What would you value more? Mom cooking dinner for the family, or Dad killing a spider in Junior’s room?
While women are still dealing with the gender wage gap at work, when it comes to the unpaid work moms do at home, their imaginary paychecks would be bigger than those of their husbands.
As Father’s Day approaches this weekend, it’s time to take stock of what dads do for their families beyond just bringing home a paycheck. Alas, the household chores they tend to do aren't worth as much as the sweat equity moms put in at home year round, according to two recent reports.
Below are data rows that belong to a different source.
O -8.048 10.899 1.621
O 2.676 10.877 1.647
O -6.718 13.214 1.647
O -1.346 13.204 1.649
O -5.376 15.538 1.647
O -1.348 3.899 1.653
O 1.35 3.898 1.653
O -5.377 6.211 1.651
O -2.694 6.225 1.655
O 2.696 6.221 1.656
O 1.345 8.547 1.652
O 4.035 8.547 1.652
O -5.379 10.877 1.656
O -2.692 10.874 1.655
O -0.007 10.873 1.654
O -9.419 13.21 1.652
O -4.036 13.206 1.655
O -8.066 15.528 1.654
O -0.002 1.552 1.815
Be 1.344 0.777 2.202
Be -2.687 3.105 2.185
Be 0.001 3.104 2.203
Be 2.687 3.101 2.185
Be -4.03 5.435 2.185
Be -1.345 5.449 2.192
Be 1.346 5.447 2.193
Be 4.031 5.428 2.185
Be -5.354 7.767 2.182
Be -2.682 7.774 2.187
Be 0.001 7.772 2.184
Be 2.688 7.769 2.188
Be -6.73 10.096 2.178
Be -4.034 10.1 2.185
Be -1.349 10.099 2.187
Be 1.334 10.1 2.185
Be 4.01 10.1 2.183
Be -5.379 12.43 2.185
Be -2.689 12.43 2.183
Be -0.004 12.428 2.182
Be -8.059 12.453 2.183
Be -9.417 14.766 2.185
Be -6.717 14.764 2.186
Be -4.036 14.758 2.183
Be -8.063 17.084 2.191
O -7.722 7.565 3.748
O 4.043 0.776 3.837
O -2.683 3.101 3.835
O 2.684 3.098 3.836
O 5.379 3.104 3.835
O -6.673 5.358 3.834
O -4.014 5.424 3.834
O -1.341 5.44 3.838
O 1.342 5.438 3.84
O 4.02 5.41 3.835
O 5.328 7.689 3.834
O -5.287 7.76 3.835
O -2.662 7.769 3.837
O 0.001 7.765 3.835
O 2.67 7.757 3.837
O 6.381 9.897 3.75
O -6.743 10.089 3.84
O -4.032 10.1 3.837
O -1.352 10.099 3.838
O 1.316 10.097 3.836
O 3.942 10.092 3.834
O -5.379 12.429 3.837
O -2.689 12.43 3.835
O -0.003 12.429 3.835
O -8.031 12.515 3.836
O -6.712 14.783 3.837
O -4.039 14.756 3.83
O 1.36 0.767 3.859
O 0 3.123 3.861
Be 4.036 -0.774 4.369
Be 2.692 1.547 4.376
Be -0.001 1.552 4.362
Be 5.383 1.553 4.372
Be -1.343 3.886 4.376
Be 1.344 3.884 4.377
Be 4.027 3.868 4.37
Be -5.35 6.195 4.365
Be -2.679 6.214 4.37
Be 0 6.214 4.373
Be 2.684 6.205 4.371
Be 5.357 6.173 4.372
Be -6.605 8.517 4.389
Be -3.991 8.546 4.374
Be -1.333 8.546 4.372
Be 1.335 8.543 4.371
Be 4.006 8.527 4.364
Be 6.643 8.451 4.388
Be 5.261 10.849 4.388
Be -5.376 10.876 4.37
Be -2.692 10.879 4.371
Be -0.014 10.877 4.37
Be 2.644 10.875 4.373
Be -8.034 10.994 4.389
Be -6.702 13.245 4.375
Be -4.033 13.202 4.367
Be -1.346 13.205 4.37
Be 1.343 13.203 4.367
Be -5.374 15.547 4.369
Be -2.691 15.523 4.355
O 6.695 -0.766 5.993
O 2.69 1.552 6.025
O 5.379 1.556 6.026
O -1.347 3.888 6.026
O 1.347 3.886 6.027
O 4.032 3.878 6.021
O 6.717 3.895 6.015
O -5.375 6.212 6.017
O -2.685 6.215 6.021
O 0.001 6.214 6.024
O 2.688 6.209 6.022
O 5.373 6.208 6.022
O -6.712 8.538 6.023
O -4.025 8.546 6.024
O -1.339 8.544 6.024
O 1.342 8.543 6.022
O 4.03 8.541 6.015
O -5.386 10.868 6.018
O -2.693 10.873 6.021
O -0.005 10.873 6.021
O 2.683 10.869 6.022
O -4.043 13.191 6.016
O -1.346 13.2 6.024
O 1.351 13.191 6.015
O -2.7 15.503 5.992
Be 6.73 0.776 6.549
Be -0.001 3.104 6.548
Be 2.688 7.765 6.549
Be -1.346 14.76 6.547
Be 4.033 0.777 6.554
Be 2.69 3.104 6.554
Be 5.379 3.109 6.554
Be 8.059 3.133 6.552
Be -4.031 5.438 6.551
Be -1.343 5.438 6.559
Be 1.343 5.437 6.559
Be 4.033 5.431 6.554
Be 6.72 5.444 6.554
Be -5.369 7.763 6.561
Be -2.685 7.769 6.553
Be 0.001 7.765 6.56
Be 5.37 7.762 6.56
Be -4.036 10.096 6.556
Be -1.347 10.099 6.553
Be 1.339 10.098 6.554
Be 4.027 10.09 6.561
Be -2.693 12.425 6.553
Be 0 12.424 6.553
Be 2.694 12.418 6.553
Be -4.051 14.735 6.552
O 4.033 0.778 8.206
O 6.744 0.768 8.21
O 0 3.101 8.194
O 2.693 3.103 8.2
O 5.378 3.111 8.208
O -4.036 5.442 8.198
O -1.343 5.439 8.214
O 1.344 5.437 8.214
O 4.038 5.433 8.2
O -2.693 7.771 8.196
O 0 7.766 8.214
O 2.694 7.769 8.194
O -1.346 10.101 8.2
O 1.343 10.101 8.201
O -2.693 12.423 8.205
O 0 12.424 8.206
O -1.346 14.776 8.209
Be 5.377 1.557 8.741
Be 1.345 3.871 8.726
Be 4.031 3.882 8.739
Be -2.699 6.222 8.727
Be 2.7 6.218 8.726
Be -1.354 8.551 8.727
Be 1.355 8.55 8.726
Be -2.693 10.873 8.737
Be -0.002 10.873 8.739
Be -1.347 13.198 8.74
Be 0.001 6.214 8.753
O 1.354 3.85 10.363
O 0 6.215 10.429
O -1.369 8.57 10.364
Be 2.705 3.082 10.922
Be -1.436 5.385 10.888
Be 1.437 5.384 10.886
Be 0.001 7.874 10.889

A periodic cell (Be111MoO112, charge -2, atomic moments summing to 1.6 μB), relaxed in r2SCAN:
224
Lattice="-1.3454 11.6517 -4.3705 -9.4179 6.991 4.3705 9.4179 -2.3303 8.741" pbc="T T T"
O -1.35 8.53 -2.72
O 0.009 10.849 -2.709
O -2.705 10.851 -2.71
O -4.069 13.21 -2.709
Be -1.349 10.1 -2.198
Be -2.682 12.433 -2.214
O -0.011 3.642 -0.617
O -1.418 5.552 -0.532
O -2.712 7.802 -0.537
O -0.002 7.792 -0.534
O -4.05 10.101 -0.537
O -1.351 10.104 -0.536
O 1.348 10.099 -0.535
O -5.388 12.419 -0.535
O -2.71 12.419 -0.52
O -6.709 14.725 -0.537
Be -1.376 3.958 0.007
Be -0.003 6.227 -0.014
Be -2.725 6.259 0.003
Be -4.048 8.559 -0.003
Be -1.351 8.557 -0.007
Be 1.349 8.553 -0.005
Be -5.389 10.873 0
Be -2.699 10.879 -0.009
Be -0.002 10.879 -0.01
Be -6.723 13.191 0
Be -4.038 13.199 -0.007
Be -8.055 15.488 0.003
Be -5.376 15.527 -0.006
Be -9.392 17.827 0.003
O -4.05 3.888 1.649
O -0.001 6.219 1.648
O -1.343 8.548 1.647
O 1.345 8.546 1.649
O -6.688 8.559 1.612
O -4.022 8.556 1.643
O -8.045 10.9 1.618
O -5.373 10.882 1.646
O -2.69 10.876 1.649
O -0.009 10.874 1.647
O 2.667 10.881 1.64
O -6.715 13.212 1.645
O -4.036 13.209 1.649
O -1.349 13.207 1.642
O -5.378 15.538 1.645
O -1.365 3.904 1.661
O 1.357 3.901 1.661
O -5.386 6.215 1.655
O -2.705 6.229 1.658
O 2.702 6.224 1.659
O 4.034 8.548 1.654
O -9.422 13.201 1.656
O -8.069 15.515 1.658
O -0.003 1.551 1.8
Be 1.33 0.78 2.156
Be -2.694 3.106 2.178
Be -0.004 3.091 2.158
Be 2.685 3.102 2.177
Be -4.042 5.439 2.188
Be -1.351 5.443 2.182
Be 1.347 5.44 2.182
Be 4.036 5.43 2.184
Be -5.369 7.777 2.198
Be -2.688 7.776 2.186
Be 0.001 7.767 2.178
Be 2.693 7.771 2.189
Be -6.745 10.088 2.186
Be -4.037 10.104 2.182
Be -1.35 10.101 2.179
Be 1.333 10.101 2.181
Be 4.017 10.108 2.197
Be -8.062 12.434 2.199
Be -5.38 12.428 2.183
Be -2.69 12.432 2.174
Be -0.009 12.431 2.174
Be -9.421 14.754 2.188
Be -6.72 14.759 2.188
Be -4.037 14.76 2.181
Be -8.072 17.082 2.179
O -7.567 7.504 3.748
O 4.041 0.775 3.836
O -2.688 3.103 3.836
O -0.003 3.122 3.85
O 2.683 3.097 3.836
O 5.375 3.098 3.834
O -6.669 5.32 3.836
O -4.016 5.425 3.834
O -1.341 5.441 3.837
O 1.341 5.438 3.837
O 4.016 5.401 3.834
O 5.32 7.655 3.833
O -5.234 7.773 3.836
O -2.647 7.771 3.835
O 0.004 7.766 3.832
O 2.669 7.756 3.834
O 6.218 9.846 3.75
O -6.688 10.122 3.829
O -4.015 10.111 3.835
O -1.352 10.1 3.833
O 1.297 10.098 3.832
O 3.884 10.104 3.835
O -5.364 12.443 3.834
O -2.688 12.434 3.829
O -0.011 12.431 3.829
O -8.008 12.538 3.839
O -6.706 14.791 3.838
O -4.038 14.762 3.826
O 1.358 0.767 3.85
Mo -9.411 8.493 3.915
Be -0.004 1.551 4.339
Be 4.035 -0.775 4.365
Be 2.685 1.545 4.364
Be 5.382 1.548 4.371
Be -1.343 3.883 4.364
Be 1.338 3.88 4.364
Be 4.023 3.866 4.367
Be -5.374 6.208 4.354
Be -2.683 6.214 4.364
Be 0.001 6.213 4.367
Be 2.686 6.206 4.364
Be 5.361 6.17 4.37
Be -6.635 8.538 4.38
Be -1.329 8.546 4.368
Be 1.34 8.545 4.365
Be 4.028 8.54 4.353
Be 6.699 8.514 4.371
Be -3.978 8.553 4.374
Be -8.056 10.935 4.375
Be -5.368 10.885 4.364
Be -2.688 10.883 4.367
Be -0.021 10.88 4.367
Be 2.627 10.882 4.372
Be 5.277 10.87 4.38
Be -6.699 13.245 4.374
Be -4.03 13.211 4.367
Be -1.349 13.212 4.369
Be 1.331 13.211 4.367
Be -5.371 15.552 4.374
O 6.682 -0.761 5.984
O 2.682 1.555 6.019
O 5.365 1.558 6.017
O -1.35 3.888 6.017
O 1.343 3.885 6.017
O 4.024 3.879 6.018
O 6.708 3.888 6.014
O -5.378 6.212 6.017
O -2.689 6.217 6.014
O 0 6.215 6.016
O 2.688 6.212 6.014
O 5.369 6.198 6.023
O -6.701 8.547 6.033
O -4.017 8.55 6.027
O -1.339 8.545 6.017
O 1.342 8.544 6.014
O 4.03 8.543 6.012
O -5.376 10.873 6.019
O -2.69 10.87 6.017
O -0.009 10.869 6.017
O 2.668 10.874 6.025
O -4.039 13.188 6.011
O -1.349 13.191 6.012
O 1.34 13.187 6.012
O -2.704 15.494 5.985
Be -0.004 3.106 6.544
Be -4.037 5.44 6.548
Be 2.691 7.768 6.547
Be 5.375 7.763 6.548
Be 4.028 0.779 6.552
Be 6.738 0.767 6.555
Be 2.684 3.105 6.552
Be 5.372 3.105 6.555
Be 8.056 3.113 6.57
Be -1.347 5.438 6.554
Be 1.344 5.436 6.554
Be 4.03 5.432 6.555
Be 6.718 5.438 6.554
Be -5.375 7.766 6.552
Be -2.685 7.768 6.555
Be 0.002 7.767 6.556
Be -4.036 10.097 6.555
Be -1.348 10.096 6.555
Be 1.336 10.096 6.557
Be 4.025 10.095 6.553
Be -2.69 12.426 6.552
Be -0.007 12.425 6.555
Be 2.685 12.422 6.555
Be -4.038 14.744 6.569
Be -1.348 14.78 6.559
O 4.008 0.787 8.203
O 6.686 0.801 8.2
O -0.004 3.105 8.188
O 2.685 3.107 8.197
O 5.357 3.123 8.207
O -4.037 5.444 8.195
O -1.352 5.436 8.189
O 1.346 5.435 8.189
O 4.031 5.437 8.199
O -2.692 7.77 8.193
O -0.002 7.772 8.19
O 2.689 7.768 8.188
O -1.35 10.093 8.199
O 1.342 10.093 8.2
O -2.699 12.396 8.202
O 0.002 12.394 8.207
O -1.348 14.686 8.194
Be 5.361 1.565 8.735
Be -1.345 3.884 8.737
Be 1.339 3.882 8.736
Be 4.02 3.89 8.746
Be -2.692 6.219 8.738
Be 2.688 6.217 8.737
Be -1.349 8.541 8.741
Be 1.346 8.54 8.74
Be -2.697 10.862 8.74
Be -0.003 10.857 8.747
Be -1.348 13.176 8.736
Be -0.002 6.214 8.754
O -0.004 6.219 10.334
O 1.353 3.842 10.354
O -1.379 8.57 10.36
Be 2.687 3.091 10.941
Be -1.406 5.4 10.962
Be 1.403 5.399 10.961
Be -0.002 7.825 10.963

Insure.com calculated what they deemed to be daddy duties, including things such as barbecuing, killing bugs and mowing the lawn. The study found the domestic tasks would total about $20,248 a year if they were paid work. That compared to $60,182 annually for moms for doing things such as cooking, cleaning and nursing wounds. The value of the work was based on data from the Bureau of Labor Statistics for how much similar jobs out in the real work world would pay.
Another study by Salary.com found that the value of what working dads do at home is actually rising. The company looked at online responses from nearly 3,000 dads who reported on the number of hours they put into tasks at home, including everything from cooking to driving kids around, and found the value of what the dads did jumped to $36,757 this year from $33,858 the previous year. A previous study of work done by working moms found what the moms do at home is valued at $66,979, compared to $63,471 in 2011.
The dads in Salary.com’s sampling were doing more laundry this year, about 1.4 hours, compared to 1.2 hours in 2011; but they cut back on their kitchen time, from 2.7 hours to 2.2 hours.
Women are still the ones doing the heavy lifting at home, said Nancy Folbre, a professor in the Department of Economics at the University of Massachusetts. But she cautioned against giving this type of data on what dads do too much credence.
“They underestimate both what mothers and fathers do,” she noted.
Indeed, Emmet Pierce, a spokesman of Insure.com, said his firm's research was not a scientific study but rather a “lighthearted view of fatherhood. It’s not that every dad conforms to this, but it gives a broad view of what fathers do.”
Dads are doing more around the house, but a shift from that 1950s mentality has been slow.
A study by the Bureau of Labor Statistics released last year found: “On an average day, 20 percent of men did housework — such as cleaning or doing laundry — compared with 49 percent of women. Forty-one percent of men did food preparation or cleanup, compared with 68 percent of women.” And a 2008 Gallup poll found that women are much more likely to do most of the household chores, while men are primarily taking care of the family cars and doing yardwork.
But traditional family roles are being questioned. A report released Monday by Boston College’s Center for Work & Family found that those dads who choose to stay at home with their kids made “a conscious choice and commitment to be home with their children to the benefit of their families, their wives’ careers, and their own personal fulfillment.” And the center reported 3.4 percent of at-home parents are dads today, compared to 1.7 percent 10 years ago.
“Nearly all fathers are increasingly likely to experience active caregiving, and the result will require employers to adapt their thinking and their actions regarding who needs support to do so adequately,” said Brad Harrington, author of the study and executive director of the Center for Work & Family. “This is not simply a women’s issue.”
Folbre believes that gender responsibilities as they relate to household work are being “renegotiated” but there’s still some resistance and inertia when it comes to change. “We still have a really long way to go,” she added.